Santa Monica artists had a chance to give their views about arts funding at a workshop held November 7 at the 18th Street Arts Center. The meeting was organized by the Cultural Services Department and was hosted by Jerry Yoshituri, an independent arts consultant.
Cultural Services has prepared a report, Creative Capital: Culture, Community, Vision, with recommendations for the City’s cultural development. Yoshituri told the artists at the 18th Street meeting that the plan is “one of the best public arts plans I’ve ever seen.”
One of the recommendations in the plan is the creation of an Artists Fellowship program that would support individual artists, rather than projects. Yoshituri talked about how such programs need to prove their value to the funding community. He asked the artists to think about arts programs and events in Santa Monica that had impact on them or other people – and if so, what larger public benefit had been gained from the way a person was affected by the art?
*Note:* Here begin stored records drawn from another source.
Simulation summary

| compound | space group | case | theory | remark | result | observed |
|---|---|---|---|---|---|---|
| MoReS4 | - | sheet | PBE | - | vacuum work function 4.5 eV | - |
| HfWNbC3 | P-3m1 | at p = 15 GPa | PBE | - | cell volume per atom 11 Å³ per atom | - |
| half-Heusler TaFeSb | - | - | r2SCAN | - | calculated Eg 1.1 eV | band gap = 0.53 eV (room-temperature FTIR reflectance) |
| HfTa3Si2Ge2 | Pm | - | optB86b-vdW | - | cell volume per atom 16 Å³ per atom | - |
| YNbO4 | P2/c | - | PBEsol | - | bulk modulus B0 161 GPa | - |
| CoGa4 | Im-3m | - | r2SCAN | - | DOS within ~0.4 eV of EF 0.718 states/eV per atom | - |
| Ag3Cd | P63/mmc | [0001] axis strained by +1.5%, remaining dimensions unchanged | MACE-MPA-0 (machine-learned potential) | - | energy relative to the unstrained structure 1.484 meV per atom; axial stress under uniaxial loading (tensile positive) 1.662 GPa | - |
| ordered Au2In0.5Ga0.5 | C2 | keeping the Au4InSn lattice | PBEsol | - | DOS within ~0.2 eV of EF 0.368 states/eV per atom | - |
| Gd4Ir3Ge8 | Pmm2 | - | PBE+U | - | cell volume per atom 21 Å³ per atom | - |
| Cu2ZnGeTe4 | I-42m | +1% biaxial strain in the (001) plane, other dimensions held | LDA | - | calculated Eg 0.0 eV | - |
| BiIn3O6 | R3 | - | BLYP | - | directionally averaged hole effective mass (harmonic mean) 2.907 m_0 | - |
| IrNi3Si8 | R-3m | +1.2% (0001) biaxial strain | rev-vdW-DF2 | - | DOS within ~0.4 eV of EF 0.274 states/eV per atom | - |
| K2PbSnBr6 | P4/mmm | at p = 0.5 GPa | B3LYP | - | calculated Eg 1.8 eV | - |
| HfNi6Ge3Si3 | P-6m2 | - | PBEsol | - | calculated Eg 0.0 eV | - |
| Ni | Fm-3m | - | r2SCAN | - | stiffness matrix element C12 173.4 GPa; stiffness matrix element C44 143.3 GPa; highest spin moment of any atom 0.742 μB; ν (Hill average) 0.291; polycrystalline longitudinal sound velocity 6.232 km s⁻¹; transverse wave speed cT in a polycrystalline solid 3.382 km s⁻¹ | C12 = 150 GPa (fcc, single crystal, 300 K), C44 = 118 GPa (fcc, single crystal), ordered moment = 0.6 μB (for Ni, reduced to saturation at 0 K), Poisson's ratio = 0.3 (fcc), longitudinal speed of sound = 6040 m/s (298 K), transverse speed of sound = 3.105 km/s (fcc, polycrystal) |
| La2RuScO6 | P4/mmm | - | PBEsol | - | density 6.909 g/cc; mean nearest-neighbor separation 2.138 angstrom; lattice constant a 3.962 angstrom; c-axis lattice parameter 7.958 angstrom; mean bond length between the Ru site and its 6 nearest neighbours 1.975 angstrom | - |
| Co2Ni3Si10 | C2/m | - | PET-OMat-S (machine-learned potential) | - | Hill shear modulus 47.61 GPa; Young's modulus (Voigt–Reuss–Hill average) 129.1 GPa | - |
| Li16Ta2N8O | R-3 | +0.75% (0001) biaxial strain | PBE | - | lattice strain Δd/d0 of the (0001) planes -0.603 % | - |
| ordered SrHf0.5Ti0.5O3 | I4/m | - | PBEsol | - | frequency of the lowest Γ-point optical mode (negative values denote imaginary frequencies) -26.49 cm-1; average high-frequency dielectric constant 5.251; long-wavelength index of refraction (isotropic average) 2.292; ne − no 0.020 | - |
| HfZrC2 | R-3m | +3% biaxial strain in the (0001) plane | PBE | - | cell volume per atom 13 Å³ per atom | - |
| Y2O2Se | P-3m1 | -2% strain applied along the [0001] axis | PBE | - | calculated Eg 2.3 eV | - |
| CsLaCl4 | R-3m | at p = 1.5 GPa | HSE06 | - | calculated Eg 6.1 eV | - |
| Pb2ZrNbO6 | P4/mmm | P4/mmm before relaxation | PBE | doubtful: it includes the strain energy of another functional's geometry | ΔHf -2.2 eV per atom | - |
| PtNiSi | F-43m | - | PBE | - | frequency of the lowest Γ-point optical mode (negative values denote imaginary frequencies) 174.7 cm-1 | - |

Artist Nadia Reed recalled that she read an article about the 18th Street Arts Center and was excited. A friend told her, “You have to live in this place,” and she eventually became a resident artist at 18th Street. “I teach, do public service and community art,” she said. “I have taught over 100,000 children on different levels. I would say that art itself is transformation. Self-esteem is a big- time thing. [Art] gives them a sense of their own beauty that no one can take away.”
The proposed Artist Fellowship program, as outlined by Yoshituri, would have three goals: to recognize and honor Santa Monica artists, to increase creation of innovative new work, and to provide Santa Monicans with access to artwork.
The fellowship plan, in its rough form, calls for grants to be given to artists in all disciplines (including visual art, performance, music, dance, literature, theatre, and film), with one or two grants per funding cycle to be given to those who “have had a lifetime of innovation in their field,” at $7,500 to $10,000. There would also be a few smaller grants ranging from $3,000 to $5,000, for newer artists.
The plan suggested that there be a rotating cycle of disciplines, with one year featuring grants to visual artists, the next year for performing arts, et cetera.
Artists would be able to submit their work for judgement online. The top contenders would then be interviewed face-to-face by a panel of judges.
After the plan was outlined, Yoshituru asked the artists for feedback on what they liked and disliked, and what recommendations they would make.
Artists expressed concern that the amount of money allotted to “lifetime artists” was more than the amount allotted to newcomers and that the reverse should be the case. There was debate as to how to define a veteran artist. Many thought that the overall amounts of money allotted should be larger, although larger grants might mean that fewer artists would receive them.
Artists favored the plan’s inclusiveness to all disciplines, its potential for introducing people to new art forms, and the additional exposure artists would receive through online galleries. City Councilmember Kevin McKeown approved of the plan’s simplicity, commenting: “It starts on a small scale, but will show results and expand.”
The plan, with artists’ recommendations, will be presented to the Arts Commission on December 17, after which it will go to the City Council for funding approval on January 22. Artists can attend these meetings and offer additional input.